In the latest edition of Overseas, former Indian Foreign Secretary, Commonwealth Deputy Secretary-General, and long-time ROSL member, Krishnan Srinivasan, gives us the inside knowledge on his hometown, Kolkata.
Describe Kolkata in three words.
Culture, nostalgia, volatility.
The city has so many things to see, what are your highlights?
The Victoria Memorial (a tribute by Viceroy Lord Curzon to the Empress of India), existing Raj architecture of which there is more than in any city in the world other than London, the world’s most chaotic, biggest and most artistic street festival in the ten-day Durga Puja (in October), in praise of the goddess Durga’s defeat of a demon.
How long have you lived in Kolkata? How has it changed over the years?
15 years. Like all big cities, and one of the most populated, Kolkata’s skyline is constantly changing, but its personality remains complex and defiant, nostalgic for a past that included the Indian cultural and literary Renaissance in the 19th century, and resistance to the British Empire, while being the Empire’s second city in commercial and political importance after London.
What advice would you give to first time visitors? Are there any must sees?

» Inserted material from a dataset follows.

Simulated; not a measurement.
{"formula": "C4H5AgN2", "space_group": "P2_1/c", "property": "electric field gradients and quadrupole couplings", "method": {"name": "r²SCAN+rVV10", "program": "dft", "known_error": "In our tests on 74 crystals, 83 quadrupole couplings of various elements lay typically 10% from the measured ones, and within 25% four times in five, though small ones can be far off."}, "notes": ["The gradients are for atoms at rest. Vzz is the tensor's principal value of largest size. A coupling is the size of eQVzz/h, for the isotope's tabulated quadrupole moment Q (Stone, IAEA, INDC(NDS)-0833, 2021). A site's number counts its element's sites in the structure's order.", "Our tests had no ²H, and no ¹⁴N in a molecule. Where water or a CH₃, NH₃ or NH₄ group turns, a measured coupling is an average, and can be far smaller.", "The remaining notes are on the crystal's structure and ground state.", "The gap in r²SCAN+rVV10 is typically 20 to 30% too narrow, by our tests."], "caution": "The crystal's structure or ground state is in some doubt; see the notes after the results.", "values": {"sites": {"Ag1": {"Vzz_1e21_V_per_m2": -28.5, "asymmetry": 0.16}, "Ag2": {"Vzz_1e21_V_per_m2": -27.3, "asymmetry": 0.17}, "C1": {"Vzz_1e21_V_per_m2": -2.17, "asymmetry": 0.0}, "C2": {"Vzz_1e21_V_per_m2": -1.94, "asymmetry": 0.25}, "C3": {"Vzz_1e21_V_per_m2": -1.4, "asymmetry": 0.26}, "C4": {"Vzz_1e21_V_per_m2": 0.77, "asymmetry": 0.65}, "N1": {"Vzz_1e21_V_per_m2": 3.38, "asymmetry": 0.62, "Vzz_axis": "at 37° to its shortest bond (to C)", "isotope": "14N", "quadrupole_coupling_size_MHz": 1.67, "highest_NQR_line_MHz": 1.51}, "N2": {"Vzz_1e21_V_per_m2": 3.38, "asymmetry": 0.74, "Vzz_axis": "at 37° to its shortest bond (to C)", "isotope": "14N", "quadrupole_coupling_size_MHz": 1.67, "highest_NQR_line_MHz": 1.56}, "H1": {"Vzz_1e21_V_per_m2": 2.93, "asymmetry": 0.08, "isotope": "2H", "quadrupole_coupling_size_MHz": 0.203, "highest_NQR_line_MHz": 0.156}, "H2": {"Vzz_1e21_V_per_m2": 2.76, "asymmetry": 0.02, "isotope": "2H", "quadrupole_coupling_size_MHz": 0.191, "highest_NQR_line_MHz": 0.144}, "H3": {"Vzz_1e21_V_per_m2": 2.84, "asymmetry": 0.04, "isotope": "2H", "quadrupole_coupling_size_MHz": 0.196, "highest_NQR_line_MHz": 0.149}, "H4": {"Vzz_1e21_V_per_m2": 3.02, "asymmetry": 0.1, "isotope": "2H", "quadrupole_coupling_size_MHz": 0.209, "highest_NQR_line_MHz": 0.162}, "H5": {"Vzz_1e21_V_per_m2": 2.72, "asymmetry": 0.04, "isotope": "2H", "quadrupole_coupling_size_MHz": 0.188, "highest_NQR_line_MHz": 0.143}}}, "structure": {"cell": {"a": 7.372, "b": 5.81, "c": 12.807, "beta": 121.6}, "sites": [["Ag", "2a", 0, 0, 0], ["Ag", "2b", 0.5, 0, 0], ["C", "4e", 0.1565, 0.0655, 0.2717], ["C", "4e", 0.2646, 0.5463, 0.8818], ["C", "4e", 0.2666, 0.7368, 0.2443], ["C", "4e", 0.308, 0.5442, 0.1841], ["N", "4e", 0.1581, 0.5724, 0.685], ["N", "4e", 0.3353, 0.746, 0.3643], ["H", "4e", 0.0805, 0.2317, 0.2492], ["H", "4e", 0.1594, 0.4796, 0.1054], ["H", "4e", 0.3848, 0.0973, 0.7482], ["H", "4e", 0.2975, 0.4918, 0.9704], ["H", "4e", 0.4125, 0.5981, 0.1517]], "relaxed_in": "r²SCAN+rVV10", "starting_structure": "a measured one from the Crystallography Open Database"}, "ground_state": {"method": "r²SCAN+rVV10", "program": "dft", "energy_above_hull_meV_per_atom": 194, "magnetic_order": "none"}, "notes_on_the_results": {"notes": ["By Löwdin's projections, N1's p orbital along the axis of Vzz holds 1.16 electrons, and the two across it 1.44 each on average; N2's p orbital along the axis of Vzz holds 1.16 electrons, and the two across it 1.43 each on average. These counts move charge from anions to cations, so they compare only between sites with like neighbours, and to about 0.03 electron. In our tests such counts followed large changes of a gradient, but not always those of about 10%.", "The remaining notes are on the crystal's structure and ground state.", "Its volume ends 9% smaller and its cell's a ends 7% shorter than in the measured structure from which it began. The calculation leaves out thermal and zero-point expansion."]}, "run_times": {"this_property": ["r²SCAN+rVV10 single point with electric field gradients (48 atoms, 90 k-points): 14 s on 16 vCPUs (AMD EPYC).", "r²SCAN+rVV10 single point (48 atoms, 90 k-points): 22 s on 16 vCPUs (AMD EPYC).", "Together these used 9.6 vCPU-minutes."]}}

Once called the ‘City of Palaces’, slums now jostle grand mansions, and a series of adverse historical events has led to the flight of capital. Nonetheless, Kolkata retains the ability to surprise. One must be prepared for an assault on the senses: colours, sights, smells, poverty, disparities in wealth and standards of living, and local curiosity combined with an innate sense of intellectual superiority. As one commentator put it, ‘much loved, much abused, but always interesting’. See the bustling New Market, the chaotic Flower Market, and take a boat ride on the Ganges, around which the city began as recently as 1690.
When is the best time to visit?
The European winter is the best time by far. Ideally, November to March. There are exciting things to do and watch, from horse racing, golf, cricket and polo matches, to art and literary festivals. The weather is mild and sunny and it is possible to walk without feeling enervated. The rest of the year is best avoided; being hot, humid and uncomfortable.